After the publication of the Second Vatican Council’s Constitution on the Sacred Liturgy, Sacrosanctum Concilium, in December 1963, a body composed of theologians called “the Consilium” was set up to reform the Roman Rite. In 1969, Pope Paul VI promulgated the New Mass (Novus Ordo Missea), effectively replacing the Traditional Latin Mass (TLM) in most Catholic dioceses.

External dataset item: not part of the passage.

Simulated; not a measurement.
{"step": "CH3C(CH2)OH* → CH3C(CH)OH* + H*", "face": "Rh(211)", "about": "Part of a network of reactions for the thermal atomic layer deposition of Rh on itself. The slab was cut from the crystal at rev-vdW-DF2's lattice (a = 3.811 Å), and is 8.4 Å thick, with its lowest 50% of atoms held. It has (111) terraces three atoms wide, between (100) steps. In rev-vdW-DF2's tests of this slab with Cl, CO and an adatom, a finer k-mesh than the energies' moved an energy of adsorption by up to 0.02 eV (1.3%), a wider cell (where the site was the same) by 0.006 eV (0.4%), and more held layers by 0.03 eV (1.7%), where the percentages are of those energies' mean size. The clean slab has no moment in rev-vdW-DF2, but r²SCAN+rVV10 has a magnetic state that is 2 meV an atom lower, which isn't used.", "method": "Plane-wave PAW DFT in our DFT code. rev-vdW-DF2 made the structures and vibrations, from starts that learned potentials proposed, and r²SCAN+rVV10, optB88-vdW and RPBE are single points on those structures. optB88-vdW is close kin to rev-vdW-DF2, so their agreement shows little, and RPBE has no dispersion, so it binds large fragments too weakly. A star marks what is adsorbed. Each fragment is alone in its cell on a clean face, where a film that grows is crowded and rough. Energies are electronic, with no zero-point energy unless they say so. The slab is Rh72, with its lowest 36 atoms held, in a cell of 1.07 nm² by 25 Å, with a dipole correction. Its k-mesh is 2×2 shifted for structures and 3×3 for energies, which are extrapolated from a Gaussian smearing of 0.2 eV. Each energy had a search for lower electronic states. rev-vdW-DF2's also tested for a magnet, and the other methods have spin only where it found one. Reactants and products are each at their lowest found, and apart, from runs that aren't among those timed here. Free molecules and solids were relaxed in rev-vdW-DF2 too, in cells and meshes of their own, and each method has one cutoff for them and the slab. Atoms count as bonded within 1.22 times the sum of their covalent radii plus 0.1 Å, and hollows of different stacking aren't told apart.", "search": "The learned potential PET-MAD began 18 scans and 40 guesses with the bonds half made, and refined the lowest, which it also tried at 24 other places. Another learned potential climbed from 32 copies of the lowest tops. DFT tried 3 of the lowest paths, and a lower one may exist. Moves between sites and conformers are taken to be faster than the step. One calculator jumped between all these structures, which is the likely cause of any warning on its trajectory's energy.", "known_errors": ["Against 15 barriers of small molecules on Ru, Rh, Ir and NiAl, derived from measurements (three are those of functionals that match molecular beams, one of them RPBE), the mean absolute error was 0.41 eV (46% of the mean size) in rev-vdW-DF2, 0.50 (55%) in r²SCAN+rVV10, 0.35 (39%) in optB88-vdW and 0.16 (18%) in RPBE. On average rev-vdW-DF2 put the 7 from the gas 0.56 eV (77%) too low, the 5 splittings on the surface 0.29 eV (31%) too low and the 3 recombinations 0.28 eV (22%) too high. In rev-vdW-DF2, 29 differences between them of over 0.2 eV (0.87 on average) were 58% off, and 86% had the right sign. So rev-vdW-DF2 missed our pass mark (0.2 eV and 25%, with differences under 50% off and 85% right in sign). RPBE met it. Trends between faces are barely tested. No measured case had a halogen, a precursor or a large ligand, or was on Mo or a silicide.", "A random 162 steps were searched again on PET-MAD alone, about three times as hard and from another seed. In rev-vdW-DF2 its top was over 0.1 eV lower (about 14% of a typical barrier) in 24, and that much higher in 11. Only 10 of the lower ones were converged saddles that lead to the products, and those were at most 0.5 eV lower.", "As a test of the program alone, VASP made r²SCAN+rVV10 single points on the same structures for 83 steps of smaller fragments without spin. Its barriers differed from our DFT code's by a mean 0.003 eV (0.5% of their mean size), and by at most 0.01."], "outcome": "The top is a saddle that was converged on DFT's forces, with a negative curvature along its mode. DFT relaxations from its two sides gave the structures before and after it.", "top_above_the_reactants_eV": {"rev-vdW-DF2": 0.44, "r²SCAN+rVV10": 0.47, "optB88-vdW": 0.51, "RPBE": 0.36, "range": "0.15 eV, 34% of their mean size (0.07 eV without RPBE)"}, "top_above_the_free_molecule_eV": {"rev-vdW-DF2": -1.35, "r²SCAN+rVV10": -1.62, "optB88-vdW": -1.28, "RPBE": -0.34, "range": "1.28 eV, 112% of their mean size (0.34 eV without RPBE)", "signs": "agree"}, "reaction_energy_eV": {"rev-vdW-DF2": -0.04, "r²SCAN+rVV10": -0.04, "optB88-vdW": 0.01, "RPBE": -0.15, "range": "0.16 eV, of values near zero (0.05 eV without RPBE)", "signs": "too near zero to tell"}, "rates": {"about": "By transition-state theory, at kT/h over the highest in free energy of the top and the two sides, with no tunnelling, diffusion or count of equivalent paths. Where two fragments meet, a constant is per site, and is to be multiplied by both coverages. The adsorbate's atoms vibrate harmonically on a rigid slab, with imaginary modes and those under 50 cm⁻¹ raised to that, which understates the entropy of what is loosely bound.", "°C": [200, 300, 400], "forward": {"rev-vdW-DF2_zero_point_change_to_the_top_eV": -0.16, "rev-vdW-DF2_prefactor_over_the_top_at_300_°C_per_s": "9.7e+12", "log10_rate_constant_per_s": {"rev-vdW-DF2": [9.9, 10.5, 10.9], "r²SCAN+rVV10": [9.5, 10.2, 10.7], "optB88-vdW": [9.1, 9.8, 10.4], "RPBE": [10.8, 11.2, 11.6], "range": [1.7, 1.4, 1.2], "range_without_RPBE": [0.8, 0.7, 0.5]}}, "backward": {"rev-vdW-DF2_zero_point_change_to_the_top_eV": -0.01, "rev-vdW-DF2_prefactor_over_the_top_at_300_°C_per_s": "3.9e+12", "log10_rate_constant_per_s": {"rev-vdW-DF2": [7.5, 8.4, 9.1], "r²SCAN+rVV10": [7.1, 8.1, 8.8], "optB88-vdW": [7.2, 8.2, 8.9], "RPBE": [7.2, 8.2, 8.9], "range": [0.4, 0.3, 0.3], "range_without_RPBE": [0.4, 0.3, 0.3]}}, "from_the_gas": {"about": "Of an ideal gas that is trapped at every collision, and then either leaves or takes this step, on 15 sites a nm².", "collisions_per_site_and_s_at_10_Pa": [11000.0, 9600.0, 8900.0], "log10_chance_per_collision": {"rev-vdW-DF2": [0.0, 0.0, 0.0], "r²SCAN+rVV10": [0.0, 0.0, 0.0], "optB88-vdW": [0.0, 0.0, 0.0], "RPBE": [-0.2, -0.7, -1.1], "range": [0.2, 0.7, 1.1], "range_without_RPBE": [0.0, 0.0, 0.0]}}}, "in_rev-vdW-DF2": {"apart": {"CH3C(CH2)OH*": "C to 1 Rh (×2); O to 1 Rh", "CH3C(CH)OH*": "C to 2 Rh; C to 1 Rh", "H*": "H to 2 Rh"}, "along_the_path": {"before": {"eV_against_the_top_on_the_structures_mesh": -0.37, "parting_C1–H2_Å": 1.14, "bonded": "C to 2 Rh; H to 1 Rh; C to 1 Rh"}, "top": {"eV_against_the_top_on_the_structures_mesh": 0.0, "parting_C1–H2_Å": 1.63, "bonded": "C to 2 Rh; H to 1 Rh; C to 1 Rh"}, "after": {"eV_against_the_top_on_the_structures_mesh": -0.5, "parting_C1–H2_Å": 2.78, "bonded": "C to 2 Rh; H to 2 Rh; C to 1 Rh"}}, "at_the_top": {"bonds_to_the_slab_Å": {"C1–Rh(s)": [2.05, 2.12], "H2–Rh(s)": [1.62], "C4–Rh(s)": [2.28]}, "own_bonds_Å": {"C1–C4": 1.42, "C4–C5": 1.5, "C4–O9": 1.36}, "bader_charge_e": -0.05, "bader_charges_e": {"C1": -0.21, "C4": 0.52, "C5": 0.04, "O9": -1.08}, "work_function_eV": {"clean": 5.15, "with_it": 4.67}, "d_band_centre_of_the_bonded_atoms_when_clean_eV": -1.6, "largest_move_of_a_slab_atom_Å": 0.13, "wavenumbers_cm-1": "788i 56 92 120 167 196 249 355 390 447 510 568 627 823 837 985 997 1059 1169 1300 1351 1388 1417 1445 1855 2928 2995 3012 3051 3306", "structure_Å": "C1 0.00 0.00 1.63; H2 1.48 -0.67 1.70; H3 -0.66 -0.71 2.15; C4 0.02 1.34 2.11; C5 -0.91 1.84 3.17; H6 -0.39 1.83 4.14; H7 -1.19 2.88 2.95; H8 -1.81 1.23 3.23; O9 1.10 2.15 1.96; H10 1.70 1.77 1.27; Rh(s) 1.19 -0.68 0.11; Rh(s) -0.96 1.06 0.07"}}, "notes": ["No barrier was sought between the gas and its adsorbed state."], "run_times": ["a search for a fragment's poses with the learned potential PET-MAD (82 atoms): 836 s on 16 vCPUs (Intel Xeon).", "a search for a step's saddles with the learned potential PET-MAD (82 atoms): 1,033 s on 16 vCPUs (AMD EPYC).", "rev-vdW-DF2 search for a saddle and its ends in our DFT code, with the learned potential PET-MAD choosing the steps (82 atoms): 1,412 s on 16 vCPUs (AMD EPYC).", "rev-vdW-DF2 relaxation of a slab in our DFT code (72 atoms): 34 s on 16 vCPUs (AMD EPYC).", "rev-vdW-DF2 single point on a slab in our DFT code, with a search for lower electronic states, 3 runs (72 to 82 atoms): 25 to 363 s each on 16 vCPUs (AMD EPYC).", "r²SCAN+rVV10 single point on a slab in our DFT code, with a search for lower electronic states, 2 runs (72 to 82 atoms): 122 to 173 s each on 16 vCPUs (AMD EPYC).", "optB88-vdW single point on a slab in our DFT code, with a search for lower electronic states, 2 runs (72 to 82 atoms): 38 to 57 s each on 16 vCPUs (AMD EPYC).", "RPBE single point on a slab in our DFT code, with a search for lower electronic states, 2 runs (72 to 82 atoms): 29 to 48 s each on 16 vCPUs (AMD EPYC).", "searches for saddles and their ends with a learned potential, and not DFT (82 atoms): 6 s on one shared H100.", "rev-vdW-DF2 force constants of an adsorbate by finite differences in our DFT code, 2 runs (82 atoms): 480 to 555 s each on 16 vCPUs (AMD EPYC)."]}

In addition to most of the Mass being said in the vernacular instead of Latin, the New Mass also has far fewer orations and other signs of worship. Only about 13 percent of the prayers from the Old Mass were transferred into the New Missal unmodified. Many references to hell, sin, and grace were removed. The New Mass has been criticized for making the character of a Holy Mass as a sacrifice less apparent than the TLM. The timeline of the liturgical changes and its criticism are summarized in the second part of the “Mass of the Ages” Trilogy called “A Perfect Storm.”

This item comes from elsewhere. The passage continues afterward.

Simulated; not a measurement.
{"series": "Scattering at the faces of Rh (fcc), with one adsorbed S in the cell", "what_changes": "the face", "about": "These values are gathered from the members' own records, and the series may have further members that aren't given here. A pair of members is compared in the methods that have both. The methods disagree on it if two put it in opposite orders, each by more than any stated margin, and it's otherwise too close to tell if one is within that margin. Signs are counted likewise. A percentage is null where the mean size is within the margin. Agreement between methods doesn't show that they're right.", "quantities": [{"quantity": "the defect's cross-section, in Å²", "methods_and_checks": ["Plane-wave PAW DFT in the DFT code gave the probabilities with which the face reflects each Bloch state at the Fermi level of a half-infinite crystal into each other one. Boltzmann's equation then gave what that costs a current along the face, with the crystal's own band velocities and one mean free path for all states. Nothing is fitted. Structures were relaxed in r²SCAN (with rVV10 under a sheet), in cells about 1 nm wide, but for steps and ordered layers. A learned potential first relaxed any defects and roughness, and annealed or melted any cover that was laid at random, which may have ordered. All methods share those structures. Faces and their endings were chosen by their geometry, and not by their energies. drift_lost is 0 for a face that keeps every electron's velocity along it, and 1 for a diffuse one, and it passes 1 where electrons are turned back. One minus it is the specularity that gives a thick film the same resistivity under Fuchs' boundary condition on this crystal's own Fermi surface. That isn't the one that the free-electron formula would fit, nor the share that keeps its wavevector. The added resistivity times the thickness is for one such face on a film that is much thicker than the mean free path, and doesn't depend on that path. Both are means over the current's directions in the face, unless one is named. A point defect's cross-section is the rise in drift_lost over the flat bare face's, times the area for each defect. The atoms are frozen. Left out are roughness on scales beyond the cell, any conduction by surface states or by a covering layer itself, collisions while an electron lingers at the face, and a thin film's own quantised bands. This method missed its lab check. The main method differed from 14 measured rises in resistivity of thin single-crystal films, of 6 elemental metals, by a factor of 1.8 on average (all too low), with a guessed roughness or cover and the other face diffuse. In the one magnet it was over fourfold too low. It differed from 12 measured effects of covering or roughening a face by a factor of 2.0 on average, and on differences between one metal's covers did hardly better than predicting none. Nearly all of those measurements are from one laboratory. No compound has a firm check. Earlier calculations of scattering at faces missed too. For adsorbates in eight small cells, a cutoff of 570 eV, a thicker slab and a denser self-consistent mesh each moved drift_lost by at most 1.5%, four times the summed k-points by at most 3% (but one bare face's by 7%), and a deeper and finer relaxation by at most 6%. Cells 1.5 times as wide moved it by at most 3% for four rough faces and by +13% for an oxidised one, and raised four lone adsorbates' cross-sections by 0 to 23%. A smearing of 0.2 eV can itself change a face's reflections. Narrowing it to 0.06 eV, with finer meshes, moved most flat bare faces' drift_lost at one energy by a few per cent or less, the meshes' noise included, but some by about 20%, and CoAl's two (100) faces, which lose very little, about two- and fourfold. On 16 faces with one adsorbed O, the main method's drift_lost at the Fermi level alone differed by a median 1.1%, and at most 6.3%, from its mean over energies at 300 K, which for all but one had a narrower smearing and finer meshes. Without the O, those faces' values differed by a median 1.0%, and at most 8.9%. The O's cross-sections differed by a median 2%, and at most by 2.5 Å², which was 42% of a small one. The only face under a layer that finished this test, CoAl(110) under SiO2, differed by 8.3%. Five more under SiO2, and one with O, didn't finish. A separate search tried 77 flat bare faces, each in its usual wide cell and in its steps' cell, for lower reconstructions with the same atoms. Its starts were six anneals at 800 K on a learned potential, and up to three faces that an adsorbate had moved far from itself, and DFT relaxed the lowest new ones. Each cell was also relaxed again with the program's own escape from saddle points, which the usual relaxations lack. Of those 154 cells, 7 fell by over 20 meV (0.003 to 0.04 J/m²) and stayed flat, and are now given in those forms. That made their drift_lost up to 2.3 times as large, so a lower form that is still missed could matter as much. Three forms that lie 0.003 to 0.01 J/m² under the given ones aren't flat, and so aren't used. Cu(110) lifted one of its eight top rows into a new layer, and on Al3Y(0001) and CuAl(001) two or three neighbouring Al atoms moved about 2 Å. Quantum wave packets, in tight-binding models fitted to DFT, were run on wide unrelaxed films 4 to 10 nm thick, with a lifetime of 15 fs. Their rise over the bulk's resistivity was the following multiple of this model's for the same finite film: 1.07 to 1.4 for rough Cu(111) and Cu(100), 1.4 to 1.6 for rough Rh(111), 1.6 to 2.4 for rough Mo(100), 0.8 to 0.9 for flat Cu(111), 1.2 to 1.3 for flat Rh(111), and 1.6 to 1.9 for flat Mo(100). On flat Cu(100) they gave a rise of 2 to 4%, where this model gives under 0.5%."], "members": [{"member": "Rh(111)", "note": "It has one in each 100 Å².", "r²SCAN": 15.7, "PBEsol": 15.8, "LAK": 15.6}, {"member": "Rh(100)", "note": "It has one in each 116 Å².", "r²SCAN": 20.0, "PBEsol": 20.6, "LAK": 18.9}], "agreement": {"margin": 1.5, "all methods": {"on_each_member's_sign": {"agree": 2, "disagree": 0}, "on_each_pair's_order": {"agree": 1, "disagree": 0}}, "PBEsol against r²SCAN": {"on_each_member's_sign": {"agree": 2, "disagree": 0}, "on_each_pair's_order": {"agree": 1, "disagree": 0}, "mean_difference": 0.35, "mean_absolute_difference_as_percent_of_the_mean_size": 2.0, "mean_absolute_difference_in_changes_between_members_as_percent_of_their_mean_size": 11.6}, "LAK against r²SCAN": {"on_each_member's_sign": {"agree": 2, "disagree": 0}, "on_each_pair's_order": {"agree": 1, "disagree": 0}, "mean_difference": -0.6, "mean_absolute_difference_as_percent_of_the_mean_size": 3.4, "mean_absolute_difference_in_changes_between_members_as_percent_of_their_mean_size": 23.3}}}, {"quantity": "the rise in resistivity times thickness for one defect on each nm², in µΩ cm nm", "methods_and_checks": ["Plane-wave PAW DFT in the DFT code gave the probabilities with which the face reflects each Bloch state at the Fermi level of a half-infinite crystal into each other one. Boltzmann's equation then gave what that costs a current along the face, with the crystal's own band velocities and one mean free path for all states. Nothing is fitted. Structures were relaxed in r²SCAN (with rVV10 under a sheet), in cells about 1 nm wide, but for steps and ordered layers. A learned potential first relaxed any defects and roughness, and annealed or melted any cover that was laid at random, which may have ordered. All methods share those structures. Faces and their endings were chosen by their geometry, and not by their energies. drift_lost is 0 for a face that keeps every electron's velocity along it, and 1 for a diffuse one, and it passes 1 where electrons are turned back. One minus it is the specularity that gives a thick film the same resistivity under Fuchs' boundary condition on this crystal's own Fermi surface. That isn't the one that the free-electron formula would fit, nor the share that keeps its wavevector. The added resistivity times the thickness is for one such face on a film that is much thicker than the mean free path, and doesn't depend on that path. Both are means over the current's directions in the face, unless one is named. A point defect's cross-section is the rise in drift_lost over the flat bare face's, times the area for each defect. The atoms are frozen. Left out are roughness on scales beyond the cell, any conduction by surface states or by a covering layer itself, collisions while an electron lingers at the face, and a thin film's own quantised bands. This method missed its lab check. The main method differed from 14 measured rises in resistivity of thin single-crystal films, of 6 elemental metals, by a factor of 1.8 on average (all too low), with a guessed roughness or cover and the other face diffuse. In the one magnet it was over fourfold too low. It differed from 12 measured effects of covering or roughening a face by a factor of 2.0 on average, and on differences between one metal's covers did hardly better than predicting none. Nearly all of those measurements are from one laboratory. No compound has a firm check. Earlier calculations of scattering at faces missed too. For adsorbates in eight small cells, a cutoff of 570 eV, a thicker slab and a denser self-consistent mesh each moved drift_lost by at most 1.5%, four times the summed k-points by at most 3% (but one bare face's by 7%), and a deeper and finer relaxation by at most 6%. Cells 1.5 times as wide moved it by at most 3% for four rough faces and by +13% for an oxidised one, and raised four lone adsorbates' cross-sections by 0 to 23%. A smearing of 0.2 eV can itself change a face's reflections. Narrowing it to 0.06 eV, with finer meshes, moved most flat bare faces' drift_lost at one energy by a few per cent or less, the meshes' noise included, but some by about 20%, and CoAl's two (100) faces, which lose very little, about two- and fourfold. On 16 faces with one adsorbed O, the main method's drift_lost at the Fermi level alone differed by a median 1.1%, and at most 6.3%, from its mean over energies at 300 K, which for all but one had a narrower smearing and finer meshes. Without the O, those faces' values differed by a median 1.0%, and at most 8.9%. The O's cross-sections differed by a median 2%, and at most by 2.5 Å², which was 42% of a small one. The only face under a layer that finished this test, CoAl(110) under SiO2, differed by 8.3%. Five more under SiO2, and one with O, didn't finish. A separate search tried 77 flat bare faces, each in its usual wide cell and in its steps' cell, for lower reconstructions with the same atoms. Its starts were six anneals at 800 K on a learned potential, and up to three faces that an adsorbate had moved far from itself, and DFT relaxed the lowest new ones. Each cell was also relaxed again with the program's own escape from saddle points, which the usual relaxations lack. Of those 154 cells, 7 fell by over 20 meV (0.003 to 0.04 J/m²) and stayed flat, and are now given in those forms. That made their drift_lost up to 2.3 times as large, so a lower form that is still missed could matter as much. Three forms that lie 0.003 to 0.01 J/m² under the given ones aren't flat, and so aren't used. Cu(110) lifted one of its eight top rows into a new layer, and on Al3Y(0001) and CuAl(001) two or three neighbouring Al atoms moved about 2 Å. Quantum wave packets, in tight-binding models fitted to DFT, were run on wide unrelaxed films 4 to 10 nm thick, with a lifetime of 15 fs. Their rise over the bulk's resistivity was the following multiple of this model's for the same finite film: 1.07 to 1.4 for rough Cu(111) and Cu(100), 1.4 to 1.6 for rough Rh(111), 1.6 to 2.4 for rough Mo(100), 0.8 to 0.9 for flat Cu(111), 1.2 to 1.3 for flat Rh(111), and 1.6 to 1.9 for flat Mo(100). On flat Cu(100) they gave a rise of 2 to 4%, where this model gives under 0.5%."], "members": [{"member": "Rh(111)", "note": "It has one in each 100 Å².", "r²SCAN": 0.81, "PBEsol": 0.83, "LAK": 0.81}, {"member": "Rh(100)", "note": "It has one in each 116 Å².", "r²SCAN": 1.33, "PBEsol": 1.38, "LAK": 1.25}], "agreement": {"margin": 0.2, "all methods": {"on_each_member's_sign": {"agree": 2, "disagree": 0}, "on_each_pair's_order": {"agree": 1, "disagree": 0}}, "PBEsol against r²SCAN": {"on_each_member's_sign": {"agree": 2, "disagree": 0}, "on_each_pair's_order": {"agree": 1, "disagree": 0}, "mean_difference": 0.035, "mean_absolute_difference_as_percent_of_the_mean_size": 3.3, "mean_absolute_difference_in_changes_between_members_as_percent_of_their_mean_size": 5.8}, "LAK against r²SCAN": {"on_each_member's_sign": {"agree": 2, "disagree": 0}, "on_each_pair's_order": {"agree": 1, "disagree": 0}, "mean_difference": -0.04, "mean_absolute_difference_as_percent_of_the_mean_size": 3.7, "mean_absolute_difference_in_changes_between_members_as_percent_of_their_mean_size": 15.4}}}]}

Catholics and non-Catholics alike have spoken out against the abolition of the TLM in recent decades. The most famous example is an appeal to Pope Paul VI to allow the use of the TLM by a group of intellectuals and artists, including many non-Catholics. The letter led Paul VI to sign the so-called “Agatha Christie indult,” named after the appeal’s most famous signatory, granting permission to celebrate the old Form of the Mass in England and Wales.

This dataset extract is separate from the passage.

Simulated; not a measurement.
{"formula": "AgMnAsS3", "space_group": "P4_322", "property": "Bader charges", "method": {"name": "r²SCAN, with Bader's analysis of the density", "program": "our DFT code", "known_error": "In our tests on over 100 crystals, our DFT code's and VASP's mean charges of an element differed by 0.01 e in the median, and by about 0.3 e at most, in perchlorates, where our DFT code's match a calculation with all the electrons."}, "notes": ["Sites are numbered by element in the order of the structure's list, and are given only where an element's atoms differ by 0.05 e or more.", "A Bader charge is not an oxidation state: in a salt it's usually smaller, and in an alloy it also counts how the atoms share the space.", "Our own script averages the atoms' charges, and gives any maximum of the density on a bond between two like atoms of a non-metal or metalloid to those atoms.", "The remaining notes are on the crystal's structure and ground state.", "r²SCAN can choose the wrong magnetic order, or give one to a crystal that really has none."], "caution": "The crystal's structure or ground state is in some doubt; see the notes after the results.", "values": {"mean_charges_e": {"Ag": 0.48, "Mn": 1.27, "As": 0.88, "S": -0.88}, "charges_of_unlike_sites_e": {"S1": -0.82, "S2": -1.0, "S3": -0.82}, "mean_basin_volumes_Å3": {"Ag": 19.4, "Mn": 12.0, "As": 17.8, "S": 23.2}}, "structure": {"cell": {"a": 5.38, "c": 32.871}, "sites": [["Ag", "8d", 0.2272, 0.2574, 0.4678], ["Mn", "4c", 0.2904, 0.2904, 0.625], ["Mn", "4c", 0.7922, 0.7922, 0.625], ["As", "8d", 0.2376, 0.2574, 0.3], ["S", "8d", 0.1607, 0.2085, 0.0497], ["S", "8d", 0.1947, 0.3068, 0.3698], ["S", "8d", 0.2926, 0.3426, 0.5491]], "relaxed_in": "r²SCAN", "starting_structure": "a calculated one from the Materials Cloud three-dimensional crystals database, as copied in the data set Massive Atomic Diversity"}, "ground_state": {"method": "r²SCAN", "program": "our DFT code", "energy_above_hull_meV_per_atom": 21, "magnetic_order": "antiferromagnetic"}, "notes_on_the_results": {"notes": ["The remaining notes are on the crystal's structure and ground state.", "Without a U, the gap in r²SCAN of a compound with moments on an open d shell can be several times too narrow."]}, "run_times": {"this_property": ["Our DFT code, r²SCAN single point with Bader charges (96 atoms, 32 k-points, spin-polarised): 8.4 min on 16 vCPUs (AMD EPYC)."]}}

In 2007, Pope Benedict XVI published the motu proprio Summorum Pontificum, allowing the widespread use of the Tridentine Mass and confirming the TLM had never been abrogated by the New Mass.

In an explanatory letter accompanying Summorum Pontificum, Benedict famously wrote of the TLM: “What earlier generations held as sacred, remains sacred and great for us too, and it cannot be all of a sudden entirely forbidden or even considered harmful.”

In July 2021, Pope Francis abrogated Pope Benedict’s universal permission to celebrate the Old Mass by publishing his controversial motu proprio Traditionis Custodes, restricting the use of the TLM.